RDataFrame and Friend Trees

Dear experts,

I have an RDataFrame question, regarding the creation of new variables and/or use of Friend Trees.

The specific use-case I have in mind is as follows:

I have an input Tree with many variables, and I add a computationally expensive new variable using an alias (i.e. has slow run time) which I would like to reuse for some number of future iterations without re-calculating it, but would not want to add to the primary input Tree since it is still in flux.

It is of course possible to take a snapshot and create a new Tree with N+1 variables (and switch to this for the next bunch of quick iterations) but this would double the used disk space.

Instead, I am trying to find a way to store this new variable as a minimal Friend Tree (following suggestions on the RDataFrame main page), and add it to the main Tree so one can perform quick iterations with this new variable until one decides to recompute it.

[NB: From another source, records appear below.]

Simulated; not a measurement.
{"formula": "Y3Si3O10F", "space_group": "P2_1/c", "property": "infrared spectrum", "method": {"name": "r²SCAN, from the harmonic vibrations at Γ and the Born charges", "program": "dft", "known_error": "In our tests of r²SCAN on 200 measured infrared and Raman lines of 41 crystals, half of the frequencies were within 1.6% and nine in ten within 7%, soft ones worst, but no intensity was compared with a measurement."}, "notes": ["By symmetry, the optical modes are 51Ag + 51Bg, seen in Raman spectra alone; and 50Au + 49Bu, seen in infrared spectra alone.", "Only a few kinds of bond are examined in naming a mode's motion, so it may also stretch others.", "The lines are at their harmonic, transverse frequencies. Stability away from Γ wasn't calculated. Intensities are areas, averaged over directions and for a mole of the formula as it's written. A relative one has the largest as 100, and is null where symmetry forbids the line. Brackets give the direction of the field that is absorbed. Only the main shares of the kinetic energy are given.", "The remaining notes are on the crystal's structure and ground state.", "The gap in r²SCAN is typically 20 to 30% too narrow, by our tests."], "caution": "Some of these results are doubtful; see the notes after them.", "values": {"infrared_active_lines": 99, "strongest_line_cm-1": 896, "its_intensity_km_per_mol": 964, "total_intensity_km_per_mol": 12984, "highest_polar_longitudinal_frequency_cm-1": 1078, "lines": [{"frequency_cm-1": 73, "symmetry": "Au (∥ b)", "relative_intensity": 0, "raman_active": false, "kinetic_energy": "Y 62%, O 24%"}, {"frequency_cm-1": 88, "symmetry": "Ag", "relative_intensity": null, "raman_active": true, "kinetic_energy": "Y 46%, O 32%, Si 19%"}, {"frequency_cm-1": 95, "symmetry": "Ag", "relative_intensity": null, "raman_active": true, "kinetic_energy": "Y 64%, O 22%"}, {"frequency_cm-1": 99, "symmetry": "Bu (⊥ b)", "relative_intensity": 0, "raman_active": false, "kinetic_energy": "Y 66%, O 22%"}, {"frequency_cm-1": 100, "symmetry": "Ag", "relative_intensity": null, "raman_active": true, "kinetic_energy": "Y 73%"}, {"frequency_cm-1": 101, "symmetry": "Bg", "relative_intensity": null, "raman_active": true, "kinetic_energy": "Y 66%, O 23%"}, {"frequency_cm-1": 104, "symmetry": "Au (∥ b)", "relative_intensity": 1, "raman_active": false, "kinetic_energy": "Y 69%, O 23%"}, {"frequency_cm-1": 106, "symmetry": "Bu (⊥ b)", "relative_intensity": 2, "raman_active": false, "kinetic_energy": "Y 49%, O 43%"}, {"frequency_cm-1": 107, "symmetry": "Bg", "relative_intensity": null, "raman_active": true, "kinetic_energy": "Y 53%, O 33%"}, {"frequency_cm-1": 116, "symmetry": "Bg", "relative_intensity": null, "raman_active": true, "kinetic_energy": "Y 68%, O 19%"}, {"frequency_cm-1": 117, "symmetry": "Au (∥ b)", "relative_intensity": 0, "raman_active": false, "kinetic_energy": "Y 59%, O 22%"}, {"frequency_cm-1": 119, "symmetry": "Bu (⊥ b)", "relative_intensity": 4, "raman_active": false, "kinetic_energy": "Y 75%, O 20%"}, {"frequency_cm-1": 123, "symmetry": "Ag", "relative_intensity": null, "raman_active": true, "kinetic_energy": "Y 60%, O 26%"}, {"frequency_cm-1": 125, "symmetry": "Au (∥ b)", "relative_intensity": 0, "raman_active": false, "kinetic_energy": "Y 67%"}, {"frequency_cm-1": 126, "symmetry": "Bg", "relative_intensity": null, "raman_active": true, "kinetic_energy": "Y 40%, O 32%, F 15%"}, {"frequency_cm-1": 129, "symmetry": "Bu (⊥ b)", "relative_intensity": 5, "raman_active": false, "kinetic_energy": "Y 61%, O 28%"}, {"frequency_cm-1": 133, "symmetry": "Ag", "relative_intensity": null, "raman_active": true, "kinetic_energy": "Y 71%, O 20%"}, {"frequency_cm-1": 135, "symmetry": "Bg", "relative_intensity": null, "raman_active": true, "kinetic_energy": "Y 53%, F 22%, O 19%"}, {"frequency_cm-1": 136, "symmetry": "Au (∥ b)", "relative_intensity": 2, "raman_active": false, "kinetic_energy": "O 45%, Y 33%"}, {"frequency_cm-1": 142, "symmetry": "Au (∥ b)", "relative_intensity": 3, "raman_active": false, "kinetic_energy": "Y 46%, O 36%"}, {"frequency_cm-1": 144, "symmetry": "Ag", "relative_intensity": null, "raman_active": true, "kinetic_energy": "Y 44%, O 25%, F 20%"}, {"frequency_cm-1": 148, "symmetry": "Ag", "relative_intensity": null, "raman_active": true, "kinetic_energy": "Y 43%, O 37%"}, {"frequency_cm-1": 149, "symmetry": "Bu (⊥ b)", "relative_intensity": 0, "raman_active": false, "kinetic_energy": "Y 57%, O 28%"}, {"frequency_cm-1": 152, "symmetry": "Bg", "relative_intensity": null, "raman_active": true, "kinetic_energy": "Y 62%, O 26%"}, {"frequency_cm-1": 153, "symmetry": "Ag", "relative_intensity": null, "raman_active": true, "kinetic_energy": "O 50%, Y 29%"}, {"frequency_cm-1": 153, "symmetry": "Bu (⊥ b)", "relative_intensity": 0, "raman_active": false, "kinetic_energy": "Y 59%, O 23%"}, {"frequency_cm-1": 156, "symmetry": "Bg", "relative_intensity": null, "raman_active": true, "kinetic_energy": "O 39%, Y 36%, Si 21%"}, {"frequency_cm-1": 159, "symmetry": "Au (∥ b)", "relative_intensity": 9, "raman_active": false, "kinetic_energy": "Y 47%, O 40%"}, {"frequency_cm-1": 169, "symmetry": "Au (∥ b)", "relative_intensity": 0, "raman_active": false, "kinetic_energy": "O 53%, Y 36%"}, {"frequency_cm-1": 170, "symmetry": "Bg", "relative_intensity": null, "raman_active": true, "kinetic_energy": "O 54%, Y 26%, F 17%"}, {"frequency_cm-1": 170, "symmetry": "Ag", "relative_intensity": null, "raman_active": true, "kinetic_energy": "Y 62%, O 28%"}, {"frequency_cm-1": 171, "symmetry": "Au (∥ b)", "relative_intensity": 0, "raman_active": false, "kinetic_energy": "O 53%, Y 18%, Si 15%"}, {"frequency_cm-1": 174, "symmetry": "Bu (⊥ b)", "relative_intensity": 6, "raman_active": false, "kinetic_energy": "F 49%, O 25%, Y 19%"}, {"frequency_cm-1": 177, "symmetry": "Bg", "relative_intensity": null, "raman_active": true, "kinetic_energy": "Y 54%, O 35%"}, {"frequency_cm-1": 179, "symmetry": "Au (∥ b)", "relative_intensity": 0, "raman_active": false, "kinetic_energy": "Y 56%, O 37%"}, {"frequency_cm-1": 183, "symmetry": "Ag", "relative_intensity": null, "raman_active": true, "kinetic_energy": "O 79%", "motion": "bends Si₃O₁₀ groups"}, {"frequency_cm-1": 183, "symmetry": "Bu (⊥ b)", "relative_intensity": 9, "raman_active": false, "kinetic_energy": "O 44%, Y 38%, Si 17%"}, {"frequency_cm-1": 186, "symmetry": "Bg", "relative_intensity": null, "raman_active": true, "kinetic_energy": "Y 51%, O 37%"}, {"frequency_cm-1": 188, "symmetry": "Bg", "relative_intensity": null, "raman_active": true, "kinetic_energy": "O 52%, Y 27%"}, {"frequency_cm-1": 188, "symmetry": "Bu (⊥ b)", "relative_intensity": 5, "raman_active": false, "kinetic_energy": "O 52%, Y 26%"}, {"frequency_cm-1": 190, "symmetry": "Bu (⊥ b)", "relative_intensity": 1, "raman_active": false, "kinetic_energy": "O 73%", "motion": "bends Si₃O₁₀ groups"}, {"frequency_cm-1": 192, "symmetry": "Ag", "relative_intensity": null, "raman_active": true, "kinetic_energy": "O 50%, Y 29%, Si 20%"}, {"frequency_cm-1": 194, "symmetry": "Au (∥ b)", "relative_intensity": 0, "raman_active": false, "kinetic_energy": "Y 41%, 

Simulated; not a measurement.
{"material": "amorphous Hf₄₀Ti₃₈Al₂₂ oxide", "family": "amorphous high-κ oxides", "design": {"base": "Hf", "second": "Al", "second_percent": 22, "third": "Ti", "third_percent": 38, "fourth": null, "fourth_percent": 0, "nitrogen": 0}, "nominal_atomic_percent": {"Al": 7.61, "Hf": 13.84, "O": 65.4, "Ti": 13.15}, "method": "One cell of this glass, which learned potentials quenched from the melt and DFT then relaxed. One cell's values scatter about the glass's. Springs kept the hot anions from pairing. So fast a quench leaves more disorder than a real glass has, and the composition may really crystallise or unmix. VASP then calculated the cells in r²SCAN+rVV10 at one k-point, without spin. A cell counts as relaxed if no force is over 0.15 eV/Å. A learned potential proposes how the ions follow a strain or a field, and directions in which it slides are pinned. That can leave one cell's modulus a fifth too high. The moduli are Voigt's averages, an upper bound. Neighbours are counted within 1.32 times the cation's usual distance to its three nearest anions, and their means are over the cations. The mean bond length averages each kind of bond's median. The formation energy is from the elements' crystals and molecules, whose runs had their own cutoff and k-meshes, with no correction. The electrons' responses are plain r²SCAN's. The spectrum is of independent electrons on a finer mesh, with the empty bands raised by HSE06's shift. Tauc's line is fitted where α is 30,000 to 200,000 per cm, and no gap is given where it ends well below the cells' lowest transitions. The index is at 633 nm, from ε∞ in a finite field, with that spectrum's dispersion.", "check_against_measurements": {"summary": "Against measurements on dense films and bulk glasses of oxides and oxynitrides, this method's mean error, and its root-mean-square error in a change, were: density 1% low and 5% (45 cases); Young's modulus 18% low and 21% (29 cases); index 1% high and 3% (34 cases); dielectric constant κ 3% low and 37% (76 cases); Tauc gap 13% low and 23% (31 cases, and 1 with no value). Over amorphous materials of all sorts, they were 1% high and 2% for 50 bond lengths, and 1% high and 13% for 53 coordination numbers. No formation energy or thermal conductivity was compared.", "properties": {"density": {"bar": "met", "least_change_taken_as_resolved": "12%"}, "Young's modulus": {"bar": "missed, with an error in a change of 21% (23% among films), against a bar of 11% and 64% for predicting no change", "least_change_taken_as_resolved": "26%"}, "refractive index": {"bar": "missed, with an error in a change of 4.1% among films, against a bar of 3.5% and 19% for predicting no change", "least_change_taken_as_resolved": "7%"}, "dielectric constant κ": {"bar": "missed, with an error in a change of 37% (45% among films), against a bar of 15% and 90% for predicting no change", "least_change_taken_as_resolved": "57%"}, "Tauc gap": {"bar": "missed, with an error in a change of 23%, against a bar of 9% and 39% for predicting no change", "least_change_taken_as_resolved": "26%"}, "mean bond length": {"bar": "missed, with an error in a change of 2.7% among films, against a bar of 2% and 22% for predicting no change", "least_change_taken_as_resolved": "4%"}, "mean coordination number": {"bar": "missed, with an error in a change of 13% (15% among films), against a bar of 10% and 69% for predicting no change", "least_change_taken_as_resolved": "17%"}}}, "atoms_in_the_cell": {"Al": 6, "Hf": 14, "O": 63, "Ti": 13}, "density_g_per_cm3": 6.441, "youngs_modulus_gpa": 133.108, "mean_coordination": 5.758, "mean_bond_length_angstrom": 2.003, "formation_energy_ev_per_atom": -3.474, "bulk_modulus_gpa": 114.724, "shear_modulus_gpa": 50.936, "failures": [], "structure_from_the_learned_potential": {"cubic_cell_side_angstrom": 10.362, "positions_angstrom": {"Al": [[3.854, 3.933, 6.19], [1.478, 5.579, 1.718], [0.431, 4.018, 6.625], [6.737, 5.201, 5.043], [7.374, 0.986, 2.566], [5.305, 5.698, 7.749]], "Hf": [[4.51, 7.128, 0.56], [9.493, 3.017, 1.236], [10.133, 8.041, 2.959], [1.371, 6.669, 5.952], [1.868, 3.464, 3.816], [3.94, 10.009, 9.721], [1.6, 0.175, 4.884], [4.544, 1.815, 4.275], [6.415, 4.193, 1.873], [6.25, 1.151, 7.026], [4.075, 6.096, 4.077], [4.577, 8.891, 6.255], [0.147, 6.719, 9.021], [9.156, 9.775, 10.016]], "O": [[7.122, 5.466, 7.786], [0.456, 9.092, 6.137], [6.696, 9.838, 3.154], [5.137, 9.101, 0.981], [6.818, 2.741, 8.347], [9.064, 3.477, 7.03], [5.052, 2.57, 6.182], [10.106, 0.255, 8.131], [5.171, 5.344, 5.939], [8.26, 8.066, 0.128], [8.928, 5.553, 9.74], [10.239, 1.05, 5.471], [7.507, 3.179, 0.377], [8.145, 7.446, 2.794], [0.184, 6.864, 4.459], [7.534, 0.322, 8.785], [1.552, 5.303, 9.365], [0.524, 8.697, 9.58], [7.911, 1.2, 5.906], [4.719, 5.92, 9.378], [7.886, 0.711, 0.896], [5.483, 8.072, 4.468], [2.507, 2.865, 10.008], [8.422, 4.714, 1.981], [5.129, 1.289, 10.326], [0.037, 5.673, 7.181], [8.74, 2.021, 3.048], [2.224, 5.516, 3.351], [6.034, 2.197, 2.778], [4.767, 3.819, 0.695], [0.081, 3.6, 4.869], [9.0, 7.899, 7.964], [2.762, 9.751, 6.415], [7.416, 9.065, 6.254], [9.744, 3.068, 9.519], [3.96, 4.336, 7.889], [7.666, 6.669, 5.386], [3.376, 8.187, 9.683], [3.303, 2.506, 2.587], [3.278, 7.289, 5.497], [0.223, 1.259, 0.479], [3.904, 3.944, 4.365], [7.544, 3.705, 4.856], [5.606, 7.503, 7.42], [9.025, 9.296, 4.372], [6.427, 6.112, 0.951], [3.027, 5.76, 0.897], [4.036, 7.459, 2.563], [4.995, 10.147, 7.949], [2.237, 0.409, 8.786], [3.792, 10.349, 3.516], [1.062, 1.473, 3.128], [0.172, 6.719, 1.38], [5.931, 5.379, 3.461], [1.234, 2.761, 7.559], [2.63, 1.945, 5.109], [0.801, 3.937, 1.913], [5.339, 0.25, 5.427], [1.65, 7.554, 7.745], [9.98, 9.549, 1.559], [2.108, 4.678, 5.92], [2.838, 0.45, 0.948], [1.405, 9.267, 3.294]], "Ti": [[7.456, 8.355, 4.271], [3.2, 4.679, 9.599], [8.882, 2.546, 4.923], [7.527, 7.327, 7.147], [8.238, 6.451, 0.964], [9.189, 10.052, 6.26], [1.292, 9.383, 7.913], [3.743, 2.291, 0.897], [1.187, 0.258, 1.83], [8.264, 3.994, 8.514], [0.967, 1.908, 9.028], [6.873, 1.6, 9.922], [4.912, 9.136, 2.855]]}}, "structure_relaxed_by_dft": {"cubic_cell_side_angstrom": 10.342, "positions_angstrom": {"Al": [[3.819, 3.916, 6.186], [1.471, 5.561, 1.708], [0.443, 4.047, 6.603], [6.714, 5.172, 5.062], [7.362, 0.976, 2.574], [5.291, 5.671, 7.738]], "Hf": [[4.496, 7.112, 0.561], [9.469, 2.988, 1.244], [10.103, 8.012, 2.922], [1.333, 6.728, 5.948], [1.865, 3.465, 3.798], [3.947, 9.997, 9.702], [1.635, 0.162, 4.853], [4.536, 1.818, 4.285], [6.399, 4.186, 1.895], [6.245, 1.144, 7.023], [4.061, 6.087, 4.093], [4.582, 8.875, 6.245], [0.133, 6.743, 9.032], [9.131, 9.768, 9.974]], "O": [[7.107, 5.444, 7.739], [0.499, 9.037, 6.102], [6.682, 9.811, 3.162], [5.122, 9.102, 0.986], [6.832, 2.741, 8.334], [9.066, 3.458, 6.986], [5.042, 2.565, 6.187], [10.114, 0.278, 8.107], [5.141, 5.337, 5.936], [8.277, 8.034, 0.103], [8.892, 5.539, 9.688], [10.232, 1.011, 5.447], [7.492, 3.17, 0.404], [8.113, 7.42, 2.773], [0.177, 6.824, 4.408], [7.529, 0.33, 8.765], [1.521, 5.302, 9.327], [0.534, 8.715, 9.588], [7.921, 1.171, 5.919], [4.713, 5.896, 9.366], [7.873, 0.71, 0.9], [5.468, 8.046, 4.462], [2.481, 2.876, 10.009], [8.412, 4.714, 1.973], [5.116, 1.305, 10.297], [0.007, 5.697, 7.164], [8.732, 2.007, 3.051], [2.241, 5.502, 3.318], [6.025, 2.182, 2.788], [4.76, 3.816, 0.718], [0.092, 3.583, 4.86], [8.999, 7.975, 7.924], [2.779, 9.757, 6.409], [7.38, 9.038, 6.228], [9.714, 3.061, 9.494], [3.946, 4.315, 7.882], [7.642, 6.65, 5.379], [3.391, 8.174, 9.637], [3.302, 2.491, 2.595], [3.258, 7.295, 5.501], [0.215, 1.257, 0.461], [3.901, 3.93, 4.362], [7.514, 3.672, 4.852], [5.606, 7.479, 7.41], [9.019, 9.24, 4.37], [6.401, 6.096, 0.96], [3.009, 5.763, 0.876], [4.038, 7.448, 2.564], [5.01, 10.108, 7.942], [2.256, 0.418, 8.773], [3.749, 10.32, 3.551], [1.071, 1.458, 3.116], [0.173, 6.701, 1.331], [5.918, 5.371, 3.474], [1.234, 2.787, 7.55], [2.618, 1.957, 5.11], [0.794, 3.922, 1.904], [5.348, 0.252, 5.42], [1.638, 7.554, 7.768], [9.932, 9.549, 1.562], [2.099, 4.714, 5.906], [2.837, 0.444, 0.955], [1.395, 9.228, 3.269]], "Ti": [[7.427, 8.307, 4.256], [3.168, 4.675, 9.567], [8.881, 2.535, 4.947], [7.518, 7.315, 7.145], [8.21, 6.419, 0.948], [9.179, 9.984, 6.215], [1.306, 9.381, 7.908], [3.727, 2.297, 0.901], [1.176, 0.244, 1.82], [8.271, 3.983, 8.481], [0.95, 1.898, 8.999], [6.866, 1.606, 9.915], [4.887, 9.124, 2.852]]}}, "run_times": ["melt and quench on the learned potential PET-MAD-S 1.6 (with VASP's single points, to correct its pressure), 6 runs (96 to 104 atoms): 5,300 to 8,952 s each on 4 vCPUs (AMD EPYC).", "r²SCAN+rVV10 relaxation in VASP, 6 runs (96 to 104 atoms): 266 to 1,797 s each on 16 vCPUs (AMD EPYC, Intel Xeon).", "r²SCAN response to a field in VASP, 4 runs (101 to 104 atoms): 833 to 1,946 s each on 16 vCPUs (AMD EPYC, Intel Xeon).", "r²SCAN+rVV10 force constants in VASP, 4 runs (101 to 104 atoms): 355 to 1,675 s each on 16 vCPUs (AMD EPYC).", "r²SCAN+rVV10 elastic constants in VASP, 6 runs (96 to 104 atoms): 1,195 to 2,532 s each on 16 vCPUs (AMD EPYC).", "HSE06 levels in VASP, 4 runs (101 to 104 atoms): 175 to 386 s each on 16 vCPUs (AMD EPYC, Intel Xeon).", "r²SCAN optical spectrum in VASP, 4 runs (101 to 104 atoms): 768 to 999 s each on 16 vCPUs (AMD EPYC, Intel Xeon)."]}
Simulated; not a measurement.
{"molecule": "TiPhCl3", "what": "The cross section and rate for the ionisation of trichloro(phenyl)titanium by electrons, with its polarisability, in the gas", "formula": "C6H5Cl3Ti", "ligands": {"Ph": "phenyl"}, "about": "Each species is calculated as one molecule in vacuum, in its lowest form found. Molecules are chosen to fill series, and some have never been made.", "series": ["The ions of MPhCl3, in the gas", "The ions of TiCl3X, in the gas"], "method": {"structure": "The lowest form found of the neutral, a singlet, from starts that the learned potential OrbMol-v2 proposed. It was relaxed in ωB97X-D3(BJ), in PySCF.", "cross_section": "The binary-encounter-Bethe (BEB) model of Kim and Rudd (Phys. Rev. A 50, 3954), a formula with no fitted constant, on the binding and kinetic energies of Hartree–Fock orbitals from PySCF 2.15.1. Those are in def2-TZVP. The highest level is moved to ωB97M-V's vertical ionisation energy, and the others keep Hartree–Fock's, which are often too deep. The rates depend strongly on those levels, so they're rougher than the peak. It's the total over all the ions that a collision gives, but leaves out excitation followed by autoionisation. Atoms beyond Ne have that basis uncontracted, and SBKJC core potentials, after Huo and Kim (Chem. Phys. Lett. 319, 576). Ionisation from those cores is left out. With a transition metal, Hartree–Fock can settle in another electronic state than DFT's, which wasn't tested for here. Where a repeat of such a molecule found another state, the peak moved by up to 14%.", "dipole_and_polarisability": "ωB97M-V without its VV10 term, in PySCF, with all electrons in x2c-TZVPPall and diffuse functions. The polarisability is the electronic part alone, from the dipole in small static fields."}, "checks_against_measurements": ["On 1 measured peak cross section of a transition metal's compound, BEB is off by 0.30 Å² (2.0%), but that is too few to judge.", "The rates, and the cross sections away from the peak, aren't checked.", "On 16 measured polarisabilities (of hydrides, halides, three metallocenes and OsO4), ωB97M-V is off by a mean of 0.31 Å³ (3.6%), which passes the limit of 6% that was set beforehand, as do its trends. It had no case like this one, so this counts as unchecked."], "vertical_ionisation_energy_eV": {"ωB97M-V": 9.49, "PBE0-D3(BJ)": 9.41, "r²SCAN-D4": 9.31, "B2GP-PLYP-D3(BJ)": 9.53}, "Hartree–Fock_orbitals_[binding_eV,kinetic_eV,electrons]": [[9.8, 28.2, 4, "moved to the ionisation energy"], [12.2, 48.0, 2], [12.4, 24.0, 2], [12.9, 23.9, 4], [13.6, 23.8, 6], [14.0, 37.0, 2], [14.3, 31.2, 4], [14.4, 24.8, 2], [14.8, 27.4, 2], [15.6, 35.1, 2], [16.6, 32.1, 2], [17.5, 39.2, 2], [17.6, 34.8, 2], [19.6, 26.4, 2], [22.8, 39.4, 4], [28.1, 42.5, 4], [29.5, 16.1, 6], [31.8, 39.2, 2], [54.0, 66.4, 6], [84.5, 37.7, 2], [306.4, 435.9, 12]], "BEB_cross_section_Å²": {"10 eV": 0.163, "12 eV": 0.828, "15 eV": 2.95, "20 eV": 8.34, "30 eV": 15.9, "50 eV": 22.3, "70 eV": 23.7, "100 eV": 23.0, "200 eV": 18.3, "500 eV": 10.7, "1000 eV": 6.48}, "its_peak": {"eV": 74, "Å²": 23.7}, "BEB_rate_coefficient_for_Maxwellian_electrons_m³_per_s": {"kT = 2 eV": {"value": 5.2e-16, "with_the_methods'_highest_and_lowest_ionisation_energies": [5.1e-16, 5.6e-16]}, "kT = 3 eV": {"value": 4.3e-15, "with_the_methods'_highest_and_lowest_ionisation_energies": [4.3e-15, 4.6e-15]}, "kT = 5 eV": {"value": 3e-14, "with_the_methods'_highest_and_lowest_ionisation_energies": [2.9e-14, 3e-14]}, "kT = 10 eV": {"value": 1.6e-13, "with_the_methods'_highest_and_lowest_ionisation_energies": [1.6e-13, 1.6e-13]}}, "in_ωB97M-V": {"dipole_moment_D": 2.91, "mean_polarisability_Å³": 22.9}, "atoms_in_ωB97X-D3(BJ)_Å": "Ti 0.000 0.000 0.000; C 2.434 1.232 0.985; C 3.533 1.463 1.812; C 3.727 0.669 2.946; C 2.826 -0.353 3.256; C 1.725 -0.588 2.431; C 1.523 0.205 1.289; H 2.291 1.860 0.098; H 4.240 2.262 1.573; H 4.589 0.850 3.595; H 2.983 -0.971 4.144; H 1.023 -1.390 2.678; Cl -1.212 -1.649 0.736; Cl -1.066 1.897 0.016; Cl 0.897 -0.422 -1.937", "run_times": ["ωB97X-D3(BJ) relaxations of a neutral species, with its vibrations, and its single points in four functionals and with spin–orbit coupling, and its ions at that structure, its Hartree–Fock orbitals and its dipole in small fields, in PySCF (15 atoms): 1,401 s on 8 vCPUs (AMD EPYC)."]}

The issue is, as far as I understand, the order of the events in the input and Friend tree won’t match when MT is enabled (and it is necessary to use MT for performance reasons).
Is there a recommended way to proceed in this sort of scenario?
Any other non-friend-tree suggestions are also welcome of course.

Thanks for your time!

Hi Texaner :slight_smile:,
I believe you listed all available options together with their drawbacks:

  • write out the friend from a single-thread run, at the cost of runtime
  • write out a new tree with the extra column, at the cost of disk space (and possibly some runtime)
  • recalculate the quantity every time you process the tree, at the cost of runtime

There is a third, unavailable option that is writing out a friend TTree with a TTreeIndex that associates its entries with the original tree entries. At the moment, RDataFrame does not support indexed friends unfortunately (and anyway they involve random-access into the tree’s entries, which is not very performant).

Sorry I don’t have a better suggestion!